I get it. You've managed to hack into my MP3 folder and are just mocking me, right?
Gonna go throw in Goldrush and my favorite Si Senor the Hairy Grill.
Si Senor The Hairy Grill:
BEST. DRIVING. MUSIC. EVAR!
"The sun is beautiful.
The moon - even more beautiful.
Oh, Yeah."
Or do you prefer...
"Clouds. Love. Stars. Colors."
Or Shirley Bassey singing the Rhythm Divine?
Hmmm... I may have to dig that out.
I'm firmly convinced that some people need quiet to concentrate, and others need noise.
I'm your inverse: I can write short, messy posts in silence (which is what Stingray prefers, one reason I usually don't put up long posts until evening when he's done with the workday), but to concentrate I need music. I used to do math homework with something from the Indiana Jones or James Bond series playing in the background- much more effective than quiet.

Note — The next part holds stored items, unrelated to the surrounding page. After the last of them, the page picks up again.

Computed values

Crystal & Symmetry & Case & Method & Remark & Highest zone-center phonon frequency [cm⁻¹] & observed \\
\hline
cubic ZrN & - & +3% biaxial strain in the (001) plane, other dimensions held & PET-OMAD-S (machine-learned potential) & without LO-TO splitting & 490 & - \\
hydrophilite (CaCl$_2$) & - & - & vdW-DF-C09 & without LO-TO splitting & 250 & - \\
Al4As3Sb & Cm & - & GFN1-xTB (tight binding) & without LO-TO splitting & 366 & - \\
BN & Fmm2 & -0.75% biaxial strain in the (010) plane & GFN1-xTB (tight binding) & without LO-TO splitting & 1301 & unstrained BN (hexagonal, AA' stacking, P63/mmc): highest zone-centre phonon = 1367 cm⁻¹ (infrared spectroscopy) \\
tetragonal Bi2 Ge1 Te4 & No. 119 & - & PET-OMat-S (machine-learned potential) & without LO-TO splitting & 105 & Bi2 Ge1 Te4 (R-3m): highest zone-centre phonon = 152 cm⁻¹ (single crystal, 300 K, Raman scattering) \\
chalcopyrite LiGaTe$_2$ & No. 122 & - & PET-OMat-S+D3(BJ) (machine-learned potential) & without LO-TO splitting & 343 & highest zone-centre phonon = 340 cm⁻¹ (Raman and infrared spectra) \\
monoclinic Mn3 S1 Se3 Zn1 & No. 6 & - & PET-OMat-S (machine-learned potential) & without LO-TO splitting & 270 & - \\
Hg2SeTe & P3m1 & - & MACE-MPA-0 (machine-learned potential) & without LO-TO splitting & 137 & - \\
B20 CoSi & P213 & +1.5% shear strain between [001] and [110] & GFN1-xTB (tight binding) & without LO-TO splitting & 415 & unstrained CoSi (B20 cubic, P213): highest zone-centre phonon = 423.4 cm⁻¹ (single crystal, 40 K, inelastic neutron scattering) \\
CaTi2SnO6 & Fm-3m & - & MACE-MPA-0 (machine-learned potential) & without LO-TO splitting & 833 & - \\
CrSe2 & P63/mmc & +2% biaxial strain in the (0001) plane & rVV10 & doubtful: the differences between the cells may be largely numerical noise or rounding; without LO-TO splitting & 379 & - \\
Ti2Pb3C3Sn2 & R3m & - & SevenNet-l3i5 (machine-learned potential) & without LO-TO splitting & 607 & - \\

I think the manic part of my brain that's always running around bouncing off the walls or playing paddleball needs something to do while the more productive bits are working.
Ms. Tam:
May I ask *which* Blade Runner soundtrack you are ripping (since there are about 3 official ones and a dozen bootlegs)?

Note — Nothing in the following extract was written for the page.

Computed values

When the (112) surface of BaCu2Si2 (I4/mmm) is calculated with DFT (r2SCAN), the surface energy is 0.69 J/m2.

<lame poseur>One Second? Yeah, I have that on vinyl.</lame poseur> You run across it at Goodwill for a dollar, you buy it. I have a friend who has most of Yello's stuff on vinyl from buying it when it was new. Many years ago I taped Si Senor The Hairy Grill onto cassette from his vinyl copy of One Second and wore out the tape listening to it in my car.
I can write/program better with music if I'm already clear on what I'm going to write. The music becomes something of a protective wall. But if I'm not already clear on what I'm writing, I also end up focusing on the music, actively listening.
Damn, that list takes me back.
I'm about the same age as Tam, but I had mostly much older friends growing up. Friends who were way more musically diverse then your average teen/preteen. Friends who I can thank for introducing me to stuff like Vangelis, Tangerine Dream, Synergy, Kraftwerk, Jean-Michel Jarre, Isao Tomita and even Frank Zappa.
Damn.
Scott,
"May I ask *which* Blade Runner soundtrack you are ripping (since there are about 3 official ones and a dozen bootlegs)?"
This is the 1994 Vangelis album.
And all this time I thought I was odd for loving Yello!
Shirley Bassey ROCKS!
I was discussing Floyd a few years back and mentioned one album, don't recall which, and described it as "the one they did about the guy who goes insane. Oh... I guess that's all of them, isn't it?"
Ultravox? I thought I was the only one who liked Ultravox.
Regards,
NMM1AFan
What? No "Men Without Hats"?
I saw "Emerson, Lake & Powell" and I thought that can't be right. It ought to be "Emerson, Lake & Palmer". But then it was repeated, so I looked it up and learned something. Durn it. Got through the whole day without learning anything until this happened.